**Your objective:** There is one span to output from the data below: the lines starting at the line with "Te -0.015 -1.395 11.368" and ending at the line with "Mg3Sc3Rh2 (P-62m), relaxed in r2SCAN". Output it exactly, ends included, nothing more.

**Task input:**
Relaxed structures: Te

The amount of Be in Te was varied, by putting it in place of one Te atom in cells of 27, 18 and 9 atoms. In each cell the atoms and the lattice relaxed.

Te (P3121), relaxed in LDA+SOC (VASP) (doubtful: it relaxed to a cell whose proportions differ from the given one's by over 8%):
{"group": "P3_121", "cell": {"a": 4.277, "c": 5.966}, "sites": [["Te", "3a", 0, 0.2888, "2/3"]]}

Te (P3121), relaxed in MS0 (VASP):
{"group": "P3_121", "cell": {"a": 4.403, "c": 5.914}, "sites": [["Te", "3a", 0, 0.276, "2/3"]]}

Te (P3121), relaxed in HSE06 (VASP):
{"group": "P3_121", "cell": {"a": 4.623, "c": 5.815}, "sites": [["Te", "3a", 0, 0.2522, "2/3"]]}

Be substituting for Te in Te (P3121), 3.7% Be, relaxed in r2SCAN (VASP) (doubtful: the k-mesh, or the interpolation on it, may be too coarse):
27
Lattice="0 7.7006 5.1515 -6.9912 4.0136 -5.3688 -6.9912 -4.0136 5.3688" pbc="T T T"
Be -6.117 3.977 -3.603
Te -5.326 1.989 -2.198
Te -7.614 5.143 -1.993
Te -7.679 2.733 -0.063
Te -2.99 2.748 -0.125
Te -5.367 6.588 -0.127
Te -7.614 10.512 -0.062
Te -12.317 1.952 0.36
Te -7.849 7.9 1.591
Te -3.245 7.895 1.606
Te -10.236 3.746 1.707
Te -0.858 3.741 1.722
Te -5.594 3.971 1.663
Te -7.631 -0.036 1.765
Te -3.215 -0.036 1.765
Te -12.358 5.054 3.441
Te -7.758 5.164 3.389
Te -9.981 8.893 3.439
Te -5.343 1.133 3.527
Te -3.262 5.017 3.507
Te -9.89 1.145 3.556
Te -9.89 6.483 5.127
Te -3.262 2.611 5.175
Te -5.343 6.495 5.156
Te -7.758 2.464 5.294
Te -5.594 3.657 7.019
Te -7.679 4.895 8.745

Be substituting for Te in Te (P3121), 3.7% Be, relaxed in PBEsol (Quantum ESPRESSO) (doubtful: the k-mesh, or the interpolation on it, may be too coarse):
27
Lattice="0 7.4849 4.9439 -6.9624 3.9531 -5.2301 -6.9624 -3.9531 5.2301" pbc="T T T"
Be -6.064 3.906 -3.519
Te -5.375 1.906 -2.109
Te -7.636 5.058 -1.936
Te -5.371 6.365 -0.167
Te -7.636 10.239 -0.157
Te -7.673 2.591 -0.073
Te -3.067 2.604 -0.111
Te -12.337 1.953 0.302
Te -7.757 7.665 1.501
Te -10.059 3.696 1.646
Te -0.795 3.68 1.636
Te -5.45 3.824 1.605
Te -7.648 -0.047 1.712
Te -3.133 -0.047 1.712
Te -10.029 8.74 3.248
Te -12.333 4.979 3.304
Te -7.732 5.021 3.271
Te -3.145 4.954 3.269
Te -9.974 1.145 3.391
Te -5.368 1.099 3.444
Te -5.368 6.293 4.923
Te -9.974 6.247 4.976
Te -7.732 2.37 5.096
Te -3.145 2.437 5.098
Te -10.059 3.695 6.721
Te -5.45 3.567 6.762
Te -7.673 4.8 8.44

Be substituting for Te in Te (P3121), 3.7% Be, relaxed in MS0 (VASP) (doubtful: the k-mesh, or the interpolation on it, may be too coarse):
27
Lattice="0 7.5014 4.9782 -6.9499 3.9776 -5.2896 -6.9499 -3.9776 5.2896" pbc="T T T"
Be -6.108 3.927 -3.561
Te -5.349 1.966 -2.164
Te -7.637 5.089 -1.969
Te -5.36 6.42 -0.2
Te -7.637 10.267 -0.175
Te -7.652 2.621 -0.093
Te -3.033 2.642 -0.144
Te -12.299 1.911 0.331
Te -7.763 7.712 1.488
Te -5.469 3.873 1.568
Te -7.594 -0.05 1.729
Te -3.134 -0.05 1.729
Te -10.061 3.688 1.657
Te -0.813 3.666 1.658
Te -3.191 4.943 3.313
Te -12.31 4.958 3.345
Te -7.703 5.04 3.269
Te -9.983 8.736 3.29
Te -5.349 1.107 3.459
Te -9.889 1.155 3.454
Te -9.889 6.245 4.981
Te -5.349 6.294 4.976
Te -3.191 2.457 5.122
Te -7.703 2.361 5.166
Te -10.061 3.713 6.778
Te -5.469 3.528 6.868
Te -7.652 4.78 8.529

Be substituting for Te in Te (P3121), 5.56% Be, relaxed in r2SCAN (VASP):
18
Lattice="0 7.6425 0.1505 -6.873 -3.8212 -0.0752 0 0.2134 11.4604" pbc="T T T"
Te -2.788 2.707 0.083
Te -0.324 6.66 0.293
Te -5.172 -1.673 0.491
Te -3.414 0.036 1.91
Be -5.844 3.857 1.985
Te -0.941 3.857 1.985
Te -5.172 1.744 3.329
Te -0.324 1.054 3.677
Te -2.788 5.007 3.888
Te -5.308 -1.176 5.803
Te -2.945 2.826 5.772
Te -0.648 6.64 5.784
Te -3.587 0.142 7.64
Te -5.633 3.963 7.715
Te -1.195 3.963 7.715
Te -5.308 1.46 9.477
Te -0.648 1.287 9.647
Te -2.945 5.101 9.659

Be substituting for Te in Te (P3121), 5.56% Be, relaxed in PBEsol (Quantum ESPRESSO):
18
Lattice="0 7.6316 0.1648 -6.5807 -3.8158 -0.0824 0 0.246 10.8822" pbc="T T T"
Te -2.877 2.633 0.086
Te -4.971 -1.679 0.325
Te -0.444 6.553 0.357
Te -3.025 0.041 1.814
Be -5.485 3.857 1.896
Te -0.793 3.857 1.896
Te -4.971 1.761 3.302
Te -0.444 1.161 3.436
Te -2.877 5.08 3.706
Te -5.078 -1.166 5.398
Te -2.91 2.74 5.439
Te -0.709 6.541 5.533
Te -3.16 0.164 7.255
Te -5.271 3.98 7.337
Te -0.935 3.98 7.337
Te -0.709 1.418 9.141
Te -5.078 1.494 9.111
Te -2.91 5.22 9.235

Be substituting for Te in Te (P3121), 5.56% Be, relaxed in MS0 (VASP):
18
Lattice="0 7.5202 0.1576 -6.6661 -3.7601 -0.0788 0 0.2253 11.2285" pbc="T T T"
Te -2.773 2.614 0.075
Te -0.404 6.488 0.336
Te -4.972 -1.646 0.404
Te -3.087 0.038 1.871
Be -5.639 3.798 1.95
Te -0.806 3.798 1.95
Te -4.972 1.721 3.339
Te -0.404 1.108 3.564
Te -2.773 4.981 3.826
Te -5.164 -1.173 5.614
Te -2.942 2.714 5.639
Te -0.687 6.453 5.688
Te -3.384 0.15 7.486
Te -5.43 3.91 7.565
Te -1.1 3.91 7.565
Te -0.687 1.367 9.441
Te -5.164 1.474 9.357
Te -2.942 5.107 9.49

Be substituting for Te in Te (P3121), 5.56% Be, relaxed in HSE06 (VASP):
18
Lattice="0 7.6085 0.1393 -6.8769 -3.8043 -0.0697 0 0.1982 11.3333" pbc="T T T"
Te -2.804 2.711 0.088
Te -0.291 6.643 0.274
Te -5.175 -1.641 0.491
Te -3.436 0.033 1.889
Be -5.803 3.837 1.959
Te -1.011 3.837 1.959
Te -5.175 1.707 3.286
Te -0.291 1.031 3.643
Te -2.804 4.963 3.829
Te -2.958 2.817 5.702
Te -0.597 6.634 5.716
Te -5.315 -1.173 5.761
Te -3.61 0.132 7.556
Te -5.628 3.936 7.625
Te -1.248 3.936 7.625
Te -5.315 1.437 9.35
Te -0.597 1.239 9.535
Te -2.958 5.056 9.548

Be substituting for Te in Te (P3121), 11.1% Be, relaxed in r2SCAN (VASP) (doubtful):
9
Lattice="-1.8561 -3.4618 5.8994 5.1265 -0.659 6.0026 -2.7148 3.6182 5.6883" pbc="T T T"
Be 0.753 0.084 2.072
Te -0.414 1.309 3.899
Te -0.061 -1.949 6.335
Te 1.905 -0.817 7.812
Te -2.969 0.13 8.062
Te -0.685 1.891 8.714
Te 2.122 -2.982 9.918
Te -0.019 -1.618 11.322
Te 1.59 1.942 12.227

Be substituting for Te in Te (P3121), 11.1% Be, relaxed in PBEsol (Quantum ESPRESSO):
9
Lattice="-1.8469 -3.6027 5.5156 5.0164 -0.7241 5.5631 -2.5471 3.322 5.1065" pbc="T T T"
Be 0.744 0.039 1.781
Te -0.529 1.062 3.645
Te -0.206 -1.959 5.736
Te 1.923 -0.865 7.254
Te -2.834 -0.214 7.289
Te -0.448 1.685 7.94
Te 2.212 -3.164 9.242
Te -0.096 -1.976 10.867
Te 1.724 1.373 10.987

Be substituting for Te in Te (P3121), 11.1% Be, relaxed in LDA+SOC (VASP):
9
Lattice="-1.8215 -3.5921 5.4855 5.0471 -0.7474 5.5493 -2.5421 3.2957 5.0584" pbc="T T T"
Be 0.758 0.028 1.771
Te -0.509 1.047 3.607
Te -0.14 -1.986 5.713
Te 1.947 -0.887 7.241
Te -2.82 -0.225 7.222
Te -0.437 1.655 7.874
Te 2.239 -3.174 9.224
Te -0.077 -1.972 10.802
Te 1.773 1.34 10.919

Be substituting for Te in Te (P3121), 11.1% Be, relaxed in MS0 (VASP):
9
Lattice="-1.8773 -3.4948 5.7671 4.976 -0.6838 5.7914 -2.699 3.5608 5.5215" pbc="T T T"
Be 0.713 0.104 1.985
Te -0.469 1.262 3.804
Te -0.212 -1.93 6.099
Te 1.805 -0.791 7.551
Te -3.017 0.083 7.799
Te -0.645 1.887 8.43
Te 2.067 -3.069 9.625
Te -0.105 -1.795 11.207
Te 1.462 1.778 11.819

Be substituting for Te in Te (P3121), 11.1% Be, relaxed in HSE06 (VASP):
9
Lattice="-1.8671 -3.3649 5.9896 5.1099 -0.6049 6.1007 -2.7452 3.6539 5.8511" pbc="T T T"
Be 0.744 0.064 2.122
Te -0.394 1.301 3.958
Te -0.058 -1.891 6.497
Te 1.909 -0.766 7.984
Te -2.973 0.181 8.321
Te -0.797 1.86 8.909
Te 2.084 -2.762 10.104
Te -0.015 -1.395 11.368
Te 1.489 2.144 12.502
Relaxed structures: Mg3Sc3Rh2

In Mg3Sc3Rh2, one Sc atom in 9 was replaced by Lu or Hf. All runs used one cell of 24 atoms, in which the atoms and the lattice relaxed.

Mg3Sc3Rh2 (P-62m), relaxed in r2SCAN (our DFT code):
{"group": "P-62m", "cell": {"a": 7.528, "c": 3.226}, "sites": [["Mg", "3g", 0, 0.768, 0.5], ["Rh", "2d", "1/3", "2/3", 0.5], ["Sc", "3f", 0, 0.4272, 0]]}

Mg3Sc3Rh2 (P-62m), relaxed in PBEsol (our DFT code):
{"group": "P-62m", "cell": {"a": 7.461, "c": 3.209}, "sites": [["Mg", "3g", 0, 0.7667, 0.5], ["Rh", "2d", "1/3", "2/3", 0.5], ["Sc", "3f", 0, 0.4265, 0]]}

Mg3Sc3Rh2 (P-62m), relaxed in BEEF-vdW (VASP):
{"group": "P-62m", "cell": {"a": 7.561, "c": 3.261}, "sites": [["Mg", "3g", 0, 0.7679, 0.5], ["Rh", "2d", "1/3", "2/3", 0.5], ["Sc", "3f", 0, 0.4253, 0]]}

Mg3Sc3Rh2 (P-62m), relaxed in HSE06 (our DFT code):
{"group": "P-62m", "cell": {"a": 7.55, "c": 3.209}, "sites": [["Mg", "3g", 0, 0.2322, 0.5], ["Rh", "2d", "1/3", "2/3", 0.5], ["Sc", "3f", 0, 0.5725, 0]]}

Lu substituting for Sc in Mg3Sc3Rh2 (P-62m), 1 in 9, relaxed in r2SCAN (our DFT code):
{"group": "Amm2", "cell": {"a": 9.737, "b": 13.054, "c": 7.555}, "sites": [["Lu", "2a", 0, 0, 0.4257], ["Mg", "2b", 0.5, 0, 0.7685], ["Mg", "4c", 0.1694, 0, 0.7704], ["Mg", "4e", 0.5, 0.116, 0.1159], ["Mg", "8f", 0.1693, 0.1172, 0.1144], ["Rh", "4e", 0.5, 0.1666, 0.4994], ["Rh", "8f", 0.17, 0.1694, 0.5011], ["Sc", "4c", 0.3352, 0, 0.428], ["Sc", "4d", 0, 0.2137, 0.786], ["Sc", "8f", 0.3345, 0.2134, 0.7861]]}

Lu substituting for Sc in Mg3Sc3Rh2 (P-62m), 1 in 9, relaxed in PBEsol (our DFT code):
{"group": "Amm2", "cell": {"a": 9.701, "b": 12.935, "c": 7.476}, "sites": [["Lu", "2a", 0, 0, 0.4248], ["Mg", "2b", 0.5, 0, 0.7672], ["Mg", "4c", 0.1694, 0, 0.7691], ["Mg", "4e", 0.5, 0.1167, 0.1167], ["Mg", "8f", 0.1691, 0.1178, 0.1152], ["Rh", "4e", 0.5, 0.1665, 0.4994], ["Rh", "8f", 0.1702, 0.1692, 0.501], ["Sc", "4c", 0.3351, 0, 0.4273], ["Sc", "4d", 0, 0.2133, 0.7863], ["Sc", "8f", 0.3346, 0.213, 0.7864]]}

Lu substituting for Sc in Mg3Sc3Rh2 (P-62m), 1 in 9, relaxed in BEEF-vdW (VASP):
{"group": "Amm2", "cell": {"a": 9.878, "b": 13.104, "c": 7.573}, "sites": [["Lu", "2a", 0, 0, 0.4237], ["Mg", "2b", 0.5, 0, 0.7683], ["Mg", "4c", 0.1699, 0, 0.7702], ["Mg", "4e", 0.5, 0.1161, 0.116], ["Mg", "8f", 0.1694, 0.1173, 0.1145], ["Rh", "4e", 0.5, 0.1665, 0.4993], ["Rh", "8f", 0.1705, 0.1696, 0.5013], ["Sc", "4c", 0.3353, 0, 0.426], ["Sc", "4d", 0, 0.2127, 0.787], ["Sc", "8f", 0.3348, 0.2124, 0.787]]}

Lu substituting for Sc in Mg3Sc3Rh2 (P-62m), 1 in 9, relaxed in HSE06 (our DFT code):
{"group": "Amm2", "cell": {"a": 9.691, "b": 13.1, "c": 7.58}, "sites": [["Lu", "2a", 0, 0, 0.4258], ["Mg", "2b", 0.5, 0, 0.7686], ["Mg", "4c", 0.1696, 0, 0.7706], ["Mg", "4e", 0.5, 0.1161, 0.1162], ["Mg", "8f", 0.1694, 0.1175, 0.1142], ["Rh", "4e", 0.5, 0.1668, 0.4996], ["Rh", "8f", 0.1703, 0.1698, 0.5011], ["Sc", "4c", 0.3357, 0, 0.4286], ["Sc", "4d", 0, 0.2138, 0.7856], ["Sc", "8f", 0.3345, 0.2135, 0.7859]]}

Hf substituting for Sc in Mg3Sc3Rh2 (P-62m), 1 in 9, relaxed in r2SCAN (our DFT code):
{"group": "Amm2", "cell": {"a": 9.628, "b": 13.02, "c": 7.571}, "sites": [["Hf", "2a", 0, 0, 0.4321], ["Mg", "2b", 0.5, 0, 0.7675], ["Mg", "4c", 0.1673, 0, 0.7696], ["Mg", "4e", 0.5, 0.1161, 0.1145], ["Mg", "8f", 0.1647, 0.1148, 0.1171], ["Rh", "4e", 0.5, 0.1676, 0.5002], ["Rh", "8f", 0.1653, 0.165, 0.4985], ["Sc", "4c", 0.3331, 0, 0.4277], ["Sc", "4d", 0, 0.2127, 0.7842], ["Sc", "8f", 0.3329, 0.2138, 0.7865]]}

Hf substituting for Sc in Mg3Sc3Rh2 (P-62m), 1 in 9, relaxed in PBEsol (our DFT code):
{"group": "Amm2", "cell": {"a": 9.602, "b": 12.889, "c": 7.496}, "sites": [["Hf", "2a", 0, 0, 0.431], ["Mg", "2b", 0.5, 0, 0.7666], ["Mg", "4c", 0.1671, 0, 0.7683], ["Mg", "4e", 0.5, 0.1169, 0.1159], ["Mg", "8f", 0.1651, 0.1157, 0.1177], ["Rh", "4e", 0.5, 0.1676, 0.4998], ["Rh", "8f", 0.1656, 0.1655, 0.4983], ["Sc", "4c", 0.3332, 0, 0.4275], ["Sc", "4d", 0, 0.2122, 0.7845], ["Sc", "8f", 0.3329, 0.2131, 0.7867]]}

Hf substituting for Sc in Mg3Sc3Rh2 (P-62m), 1 in 9, relaxed in BEEF-vdW (VASP):
{"group": "Amm2", "cell": {"a": 9.747, "b": 13.065, "c": 7.597}, "sites": [["Hf", "2a", 0, 0, 0.4301], ["Mg", "2b", 0.5, 0, 0.7678], ["Mg", "4c", 0.1669, 0, 0.7691], ["Mg", "4e", 0.5, 0.1162, 0.1154], ["Mg", "8f", 0.1648, 0.1151, 0.1172], ["Rh", "4e", 0.5, 0.1677, 0.4998], ["Rh", "8f", 0.1654, 0.1654, 0.4982], ["Sc", "4c", 0.333, 0, 0.4262], ["Sc", "4d", 0, 0.2115, 0.7852], ["Sc", "8f", 0.3328, 0.2124, 0.7874]]}

Hf substituting for Sc in Mg3Sc3Rh2 (P-62m), 1 in 9, relaxed in HSE06 (our DFT code):
{"group": "Amm2", "cell": {"a": 9.573, "b": 13.052, "c": 7.601}, "sites": [["Hf", "2a", 0, 0, 0.4331], ["Mg", "2b", 0.5, 0, 0.7672], ["Mg", "4c", 0.1678, 0, 0.7696], ["Mg", "4e", 0.5, 0.1162, 0.1138], ["Mg", "8f", 0.1644, 0.1146, 0.1172], ["Rh", "4e", 0.5, 0.1674, 0.5001], ["Rh", "8f", 0.1653, 0.1656, 0.4989], ["Sc", "4c", 0.3331, 0, 0.428], ["Sc", "4d", 0, 0.2129, 0.784], ["Sc", "8f", 0.3331, 0.2141, 0.7862]]}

**Result of this task:**
Te -0.015 -1.395 11.368
Te 1.489 2.144 12.502
Relaxed structures: Mg3Sc3Rh2

In Mg3Sc3Rh2, one Sc atom in 9 was replaced by Lu or Hf. All runs used one cell of 24 atoms, in which the atoms and the lattice relaxed.

Mg3Sc3Rh2 (P-62m), relaxed in r2SCAN (our DFT code):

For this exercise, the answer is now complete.